▶ [Directions]: In one to three sentences, explain why the writer of the SQL query text below moved on from the first query to a new one, even though the first one works.

▶ [Page text]:
SELECT P.policy_internal_id,
RTRIM(P.contract_main_id)
+ CASE P.contract_sub_id
WHEN '00' THEN ''
ELSE P.contract_sub_id END
+ CASE
WHEN SQ.value_num IS NULL THEN ''
ELSE '-' + CONVERT(VARCHAR(9), CONVERT(INT, SQ.value_num)) END
[rpt_policy_contract]
FROM dbo.POLICY P
LEFT OUTER JOIN (
SELECT PAN.policy_internal_id, PAN.value_num
FROM dbo.POLICY P2
JOIN dbo.POLICY_ATTRIBUTES_NUM PAN ON
P2.policy_internal_id = PAN.policy_internal_id
JOIN dbo.PRODUCT_ATTRIBUTES PA ON
P2.product_id = PA.product_id
AND PAN.prod_attr_id = PA.prod_attr_id
JOIN dbo.PRODUCT_POSSIBLE_ATTRIBUTES PPA ON
PA.prod_poss_attr_id = PPA.prod_poss_attr_id
WHERE PPA.prod_attr_logical_key = 'NB_RENEWAL' ) SQ ON
P.policy_internal_id = SQ.policy_internal_id

This query works, it returns 1 record for each record in the POLICY table. Unfortunately, I want to index this view, so I can't use a subquery. This lead me to try a new query.

SELECT P.policy_internal_id,
RTRIM(P.contract_main_id)
+ CASE P.contract_sub_id
WHEN '00' THEN ''
ELSE P.contract_sub_id END
+ CASE
WHEN PAN.value_num IS NULL THEN ''
ELSE '-' + CONVERT(VARCHAR(9), CONVERT(INT, PAN.value_num)) END
[rpt_policy_contract]
FROM dbo.POLICY P
LEFT OUTER JOIN dbo.POLICY_ATTRIBUTES_NUM PAN ON
P.policy_internal_id = PAN.policy_internal_id
JOIN dbo.PRODUCT_ATTRIBUTES PA ON
PAN.prod_attr_id = PA.prod_attr_id
JOIN dbo.PRODUCT_POSSIBLE_ATTRIBUTES PPA ON
PA.prod_poss_attr_id = PPA.prod_poss_attr_id
AND PPA.prod_attr_logical_key = 'NB_RENEWAL'

This query is behaving as though I am using join rather than left outer join. It does not return at least 1 record per record in the policy table. Does anyone have any thoughts on this? I do not understand why the left outer join is not working. I only join the POLICY table with the POLICY_ATTRIBUTES_NUM table and that join is a left outer join. Therefore, I think it should return a record for each record in the POLICY table. Also, since there is no where clause, that can't be eliminating the records either. Any thoughts?

▶ [Data block]:
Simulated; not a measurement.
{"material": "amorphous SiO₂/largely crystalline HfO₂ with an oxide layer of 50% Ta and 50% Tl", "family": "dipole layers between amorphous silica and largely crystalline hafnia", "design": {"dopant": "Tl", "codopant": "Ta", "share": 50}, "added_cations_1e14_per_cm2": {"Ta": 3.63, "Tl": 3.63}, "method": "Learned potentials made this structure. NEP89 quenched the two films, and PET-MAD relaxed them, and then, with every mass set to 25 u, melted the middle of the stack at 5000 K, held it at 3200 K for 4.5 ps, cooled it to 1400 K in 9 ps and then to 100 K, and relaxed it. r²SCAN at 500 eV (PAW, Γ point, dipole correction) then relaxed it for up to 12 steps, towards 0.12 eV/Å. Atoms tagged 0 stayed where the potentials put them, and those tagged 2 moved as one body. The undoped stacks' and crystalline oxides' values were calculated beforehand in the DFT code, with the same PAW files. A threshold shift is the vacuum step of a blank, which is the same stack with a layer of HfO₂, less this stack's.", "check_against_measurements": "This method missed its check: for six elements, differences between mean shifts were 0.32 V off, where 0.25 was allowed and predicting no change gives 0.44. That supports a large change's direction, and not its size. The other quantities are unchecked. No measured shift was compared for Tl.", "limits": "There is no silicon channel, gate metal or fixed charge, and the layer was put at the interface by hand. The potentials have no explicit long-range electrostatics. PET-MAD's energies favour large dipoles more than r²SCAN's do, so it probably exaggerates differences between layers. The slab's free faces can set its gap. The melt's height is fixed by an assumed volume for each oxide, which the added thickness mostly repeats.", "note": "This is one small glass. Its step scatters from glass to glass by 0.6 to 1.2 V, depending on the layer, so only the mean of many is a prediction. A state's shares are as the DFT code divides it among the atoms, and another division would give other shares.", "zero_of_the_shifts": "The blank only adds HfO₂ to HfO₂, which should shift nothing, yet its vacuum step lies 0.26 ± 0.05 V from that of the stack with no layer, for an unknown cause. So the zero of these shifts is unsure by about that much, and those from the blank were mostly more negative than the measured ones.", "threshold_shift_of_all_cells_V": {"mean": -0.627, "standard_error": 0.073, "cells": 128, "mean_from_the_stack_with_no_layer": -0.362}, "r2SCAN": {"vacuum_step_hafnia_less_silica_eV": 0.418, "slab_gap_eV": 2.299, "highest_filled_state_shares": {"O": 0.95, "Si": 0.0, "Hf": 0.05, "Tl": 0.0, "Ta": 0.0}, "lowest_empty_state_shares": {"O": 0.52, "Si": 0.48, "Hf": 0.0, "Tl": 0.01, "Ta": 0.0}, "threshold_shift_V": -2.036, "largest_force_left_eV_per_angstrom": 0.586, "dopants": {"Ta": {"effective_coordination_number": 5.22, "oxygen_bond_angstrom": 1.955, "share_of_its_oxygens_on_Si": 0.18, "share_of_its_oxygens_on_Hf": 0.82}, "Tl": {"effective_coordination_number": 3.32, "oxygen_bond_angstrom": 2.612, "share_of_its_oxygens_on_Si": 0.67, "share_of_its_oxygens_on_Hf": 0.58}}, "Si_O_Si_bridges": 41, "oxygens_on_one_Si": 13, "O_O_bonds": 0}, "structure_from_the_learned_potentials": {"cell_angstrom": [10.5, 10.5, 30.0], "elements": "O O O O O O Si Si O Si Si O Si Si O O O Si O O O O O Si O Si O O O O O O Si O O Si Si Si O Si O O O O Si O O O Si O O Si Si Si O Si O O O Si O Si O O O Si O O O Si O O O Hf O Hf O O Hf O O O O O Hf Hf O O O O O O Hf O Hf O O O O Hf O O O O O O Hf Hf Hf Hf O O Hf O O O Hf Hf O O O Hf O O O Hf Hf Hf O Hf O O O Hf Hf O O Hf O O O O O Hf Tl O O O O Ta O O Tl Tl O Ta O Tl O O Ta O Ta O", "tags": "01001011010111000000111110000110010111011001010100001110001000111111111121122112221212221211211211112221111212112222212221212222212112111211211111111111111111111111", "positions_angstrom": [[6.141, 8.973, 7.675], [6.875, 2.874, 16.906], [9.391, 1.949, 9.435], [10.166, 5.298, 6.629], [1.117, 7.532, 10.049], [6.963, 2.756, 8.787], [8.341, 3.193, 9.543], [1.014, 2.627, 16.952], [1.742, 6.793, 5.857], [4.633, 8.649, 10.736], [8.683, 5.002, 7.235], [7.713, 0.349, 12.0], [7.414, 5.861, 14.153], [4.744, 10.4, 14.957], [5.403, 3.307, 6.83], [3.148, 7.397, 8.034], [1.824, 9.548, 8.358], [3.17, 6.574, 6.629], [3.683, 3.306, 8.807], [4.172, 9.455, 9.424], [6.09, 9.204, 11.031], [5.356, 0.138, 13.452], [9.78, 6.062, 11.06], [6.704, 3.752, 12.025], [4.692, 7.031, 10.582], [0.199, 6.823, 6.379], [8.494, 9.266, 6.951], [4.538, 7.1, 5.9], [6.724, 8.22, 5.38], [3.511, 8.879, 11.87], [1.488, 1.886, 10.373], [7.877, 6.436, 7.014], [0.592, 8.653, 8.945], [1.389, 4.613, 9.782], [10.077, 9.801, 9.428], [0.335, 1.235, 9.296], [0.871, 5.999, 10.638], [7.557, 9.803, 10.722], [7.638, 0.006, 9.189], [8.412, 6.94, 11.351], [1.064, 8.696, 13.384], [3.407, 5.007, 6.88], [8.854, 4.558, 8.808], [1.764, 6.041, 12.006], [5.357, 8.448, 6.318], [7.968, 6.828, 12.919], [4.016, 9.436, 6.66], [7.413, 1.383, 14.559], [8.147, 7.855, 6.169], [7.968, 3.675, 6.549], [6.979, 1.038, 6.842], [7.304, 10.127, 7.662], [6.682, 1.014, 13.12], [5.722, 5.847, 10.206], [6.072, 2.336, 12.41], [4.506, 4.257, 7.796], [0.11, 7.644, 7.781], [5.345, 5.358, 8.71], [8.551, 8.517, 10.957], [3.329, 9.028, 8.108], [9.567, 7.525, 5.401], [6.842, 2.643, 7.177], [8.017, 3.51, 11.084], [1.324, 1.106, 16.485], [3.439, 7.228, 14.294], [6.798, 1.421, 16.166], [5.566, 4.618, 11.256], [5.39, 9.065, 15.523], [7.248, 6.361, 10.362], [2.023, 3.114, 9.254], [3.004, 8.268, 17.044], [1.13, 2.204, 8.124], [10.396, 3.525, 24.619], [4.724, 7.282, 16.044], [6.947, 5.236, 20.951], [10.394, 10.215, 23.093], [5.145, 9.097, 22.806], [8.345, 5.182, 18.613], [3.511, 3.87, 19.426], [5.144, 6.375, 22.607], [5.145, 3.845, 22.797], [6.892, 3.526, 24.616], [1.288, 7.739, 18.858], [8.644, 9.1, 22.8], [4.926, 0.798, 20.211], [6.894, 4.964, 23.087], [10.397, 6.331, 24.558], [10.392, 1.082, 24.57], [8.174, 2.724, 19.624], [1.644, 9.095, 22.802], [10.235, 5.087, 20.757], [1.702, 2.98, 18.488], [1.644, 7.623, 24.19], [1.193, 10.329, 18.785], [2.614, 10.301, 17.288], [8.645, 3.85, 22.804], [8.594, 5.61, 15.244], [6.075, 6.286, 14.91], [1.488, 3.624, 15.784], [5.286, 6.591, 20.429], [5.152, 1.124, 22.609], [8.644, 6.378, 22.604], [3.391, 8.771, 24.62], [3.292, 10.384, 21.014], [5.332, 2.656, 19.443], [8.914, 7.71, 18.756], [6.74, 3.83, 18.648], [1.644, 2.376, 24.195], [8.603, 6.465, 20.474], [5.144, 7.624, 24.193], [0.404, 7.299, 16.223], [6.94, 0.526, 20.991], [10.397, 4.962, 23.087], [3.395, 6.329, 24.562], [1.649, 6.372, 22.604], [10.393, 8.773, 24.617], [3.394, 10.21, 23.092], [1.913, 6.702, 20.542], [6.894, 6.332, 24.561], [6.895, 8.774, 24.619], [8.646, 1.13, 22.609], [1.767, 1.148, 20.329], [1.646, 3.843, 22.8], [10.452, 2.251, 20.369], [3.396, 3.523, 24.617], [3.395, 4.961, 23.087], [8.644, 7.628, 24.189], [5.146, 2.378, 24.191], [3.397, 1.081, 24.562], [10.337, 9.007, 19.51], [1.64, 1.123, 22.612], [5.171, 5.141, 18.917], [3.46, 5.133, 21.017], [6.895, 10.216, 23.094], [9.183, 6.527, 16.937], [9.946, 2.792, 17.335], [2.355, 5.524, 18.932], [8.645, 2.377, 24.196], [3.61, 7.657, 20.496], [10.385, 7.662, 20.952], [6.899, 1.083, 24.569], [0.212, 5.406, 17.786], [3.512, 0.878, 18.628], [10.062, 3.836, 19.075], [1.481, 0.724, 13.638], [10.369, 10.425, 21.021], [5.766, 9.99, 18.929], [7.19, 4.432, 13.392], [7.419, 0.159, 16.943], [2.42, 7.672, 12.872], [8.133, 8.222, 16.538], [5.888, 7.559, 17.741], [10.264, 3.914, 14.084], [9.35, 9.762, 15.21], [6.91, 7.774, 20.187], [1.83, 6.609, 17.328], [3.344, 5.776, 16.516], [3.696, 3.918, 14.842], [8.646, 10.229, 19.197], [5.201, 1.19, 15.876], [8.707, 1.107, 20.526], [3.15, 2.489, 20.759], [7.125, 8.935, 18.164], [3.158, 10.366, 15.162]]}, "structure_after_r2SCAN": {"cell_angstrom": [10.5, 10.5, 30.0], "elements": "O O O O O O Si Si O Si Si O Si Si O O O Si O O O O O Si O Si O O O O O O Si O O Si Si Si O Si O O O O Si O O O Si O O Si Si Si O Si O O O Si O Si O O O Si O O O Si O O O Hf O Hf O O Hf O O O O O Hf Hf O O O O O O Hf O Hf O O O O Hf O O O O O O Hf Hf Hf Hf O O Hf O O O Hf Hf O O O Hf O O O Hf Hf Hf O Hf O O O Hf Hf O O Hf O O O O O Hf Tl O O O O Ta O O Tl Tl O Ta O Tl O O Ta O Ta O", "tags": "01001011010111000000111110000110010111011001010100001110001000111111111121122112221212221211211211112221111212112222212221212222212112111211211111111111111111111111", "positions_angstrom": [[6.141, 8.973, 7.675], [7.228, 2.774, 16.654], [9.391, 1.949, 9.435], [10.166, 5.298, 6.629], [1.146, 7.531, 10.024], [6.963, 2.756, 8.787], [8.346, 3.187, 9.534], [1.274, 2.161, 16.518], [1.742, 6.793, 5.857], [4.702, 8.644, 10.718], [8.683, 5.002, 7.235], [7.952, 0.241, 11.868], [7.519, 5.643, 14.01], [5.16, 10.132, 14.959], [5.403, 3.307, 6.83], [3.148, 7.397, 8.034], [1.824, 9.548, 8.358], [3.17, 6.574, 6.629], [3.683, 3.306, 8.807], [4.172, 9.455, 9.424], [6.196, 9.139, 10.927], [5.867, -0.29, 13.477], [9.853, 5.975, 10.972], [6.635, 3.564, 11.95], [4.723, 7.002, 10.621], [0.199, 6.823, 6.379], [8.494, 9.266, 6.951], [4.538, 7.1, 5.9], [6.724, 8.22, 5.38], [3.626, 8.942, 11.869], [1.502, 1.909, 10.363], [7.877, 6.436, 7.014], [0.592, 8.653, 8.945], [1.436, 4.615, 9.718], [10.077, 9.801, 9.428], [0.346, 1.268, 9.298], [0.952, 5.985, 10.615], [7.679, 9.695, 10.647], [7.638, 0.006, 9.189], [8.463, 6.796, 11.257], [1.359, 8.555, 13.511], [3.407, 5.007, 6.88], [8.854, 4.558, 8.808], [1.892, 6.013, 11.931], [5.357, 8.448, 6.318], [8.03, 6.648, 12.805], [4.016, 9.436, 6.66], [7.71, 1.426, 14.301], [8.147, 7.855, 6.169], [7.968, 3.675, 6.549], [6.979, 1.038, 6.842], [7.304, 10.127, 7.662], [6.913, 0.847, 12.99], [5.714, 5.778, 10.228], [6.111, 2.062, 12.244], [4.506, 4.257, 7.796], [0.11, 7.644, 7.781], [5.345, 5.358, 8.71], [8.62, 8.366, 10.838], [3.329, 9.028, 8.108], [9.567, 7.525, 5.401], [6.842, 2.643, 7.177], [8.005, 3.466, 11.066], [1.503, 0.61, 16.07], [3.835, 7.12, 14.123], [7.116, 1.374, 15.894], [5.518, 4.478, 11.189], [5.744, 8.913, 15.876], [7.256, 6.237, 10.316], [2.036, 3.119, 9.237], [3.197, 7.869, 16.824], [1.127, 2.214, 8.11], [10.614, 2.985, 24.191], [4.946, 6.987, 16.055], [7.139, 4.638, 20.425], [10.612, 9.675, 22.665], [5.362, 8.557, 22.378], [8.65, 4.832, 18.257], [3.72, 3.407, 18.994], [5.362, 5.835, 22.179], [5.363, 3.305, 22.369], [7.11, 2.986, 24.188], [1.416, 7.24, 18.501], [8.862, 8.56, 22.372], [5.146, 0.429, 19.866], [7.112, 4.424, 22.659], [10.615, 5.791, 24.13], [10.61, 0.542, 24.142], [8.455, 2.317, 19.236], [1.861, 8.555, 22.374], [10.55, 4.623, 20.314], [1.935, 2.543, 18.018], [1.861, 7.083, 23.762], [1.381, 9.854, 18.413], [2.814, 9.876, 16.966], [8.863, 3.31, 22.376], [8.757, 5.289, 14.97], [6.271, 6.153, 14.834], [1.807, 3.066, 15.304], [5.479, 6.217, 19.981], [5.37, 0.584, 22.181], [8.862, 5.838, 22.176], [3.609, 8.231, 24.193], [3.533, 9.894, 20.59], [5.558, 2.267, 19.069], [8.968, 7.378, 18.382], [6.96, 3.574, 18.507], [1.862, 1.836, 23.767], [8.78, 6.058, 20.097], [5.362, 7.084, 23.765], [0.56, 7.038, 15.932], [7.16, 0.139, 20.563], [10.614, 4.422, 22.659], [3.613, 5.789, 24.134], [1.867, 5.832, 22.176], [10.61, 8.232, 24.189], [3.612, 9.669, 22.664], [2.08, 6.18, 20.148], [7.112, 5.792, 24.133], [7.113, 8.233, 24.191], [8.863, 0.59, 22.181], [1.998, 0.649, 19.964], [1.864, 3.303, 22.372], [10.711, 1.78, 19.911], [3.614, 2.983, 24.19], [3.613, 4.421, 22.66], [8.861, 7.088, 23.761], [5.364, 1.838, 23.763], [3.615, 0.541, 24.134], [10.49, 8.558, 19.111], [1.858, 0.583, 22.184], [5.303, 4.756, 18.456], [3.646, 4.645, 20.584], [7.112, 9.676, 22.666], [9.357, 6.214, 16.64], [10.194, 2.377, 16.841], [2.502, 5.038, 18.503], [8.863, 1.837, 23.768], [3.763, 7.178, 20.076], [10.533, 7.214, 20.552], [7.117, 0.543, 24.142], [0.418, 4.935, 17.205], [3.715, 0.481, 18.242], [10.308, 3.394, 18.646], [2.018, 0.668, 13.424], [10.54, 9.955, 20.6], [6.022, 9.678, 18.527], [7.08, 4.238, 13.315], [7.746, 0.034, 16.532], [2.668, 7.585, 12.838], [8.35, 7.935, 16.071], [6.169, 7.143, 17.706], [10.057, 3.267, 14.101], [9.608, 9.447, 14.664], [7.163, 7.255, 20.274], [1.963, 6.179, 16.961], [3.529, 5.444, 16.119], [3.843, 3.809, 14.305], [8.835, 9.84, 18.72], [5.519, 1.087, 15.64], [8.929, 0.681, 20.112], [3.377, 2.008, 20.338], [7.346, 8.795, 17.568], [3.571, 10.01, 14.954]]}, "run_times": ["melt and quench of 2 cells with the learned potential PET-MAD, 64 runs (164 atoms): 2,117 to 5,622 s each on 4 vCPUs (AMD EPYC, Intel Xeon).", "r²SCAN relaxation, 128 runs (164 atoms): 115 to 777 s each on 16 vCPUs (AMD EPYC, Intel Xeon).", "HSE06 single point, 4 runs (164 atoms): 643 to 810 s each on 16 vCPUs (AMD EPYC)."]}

▶ [Expected answer]: The writer wants to index the view, so a subquery can't be used. The first query contains a subquery, and this led the writer to try a new query.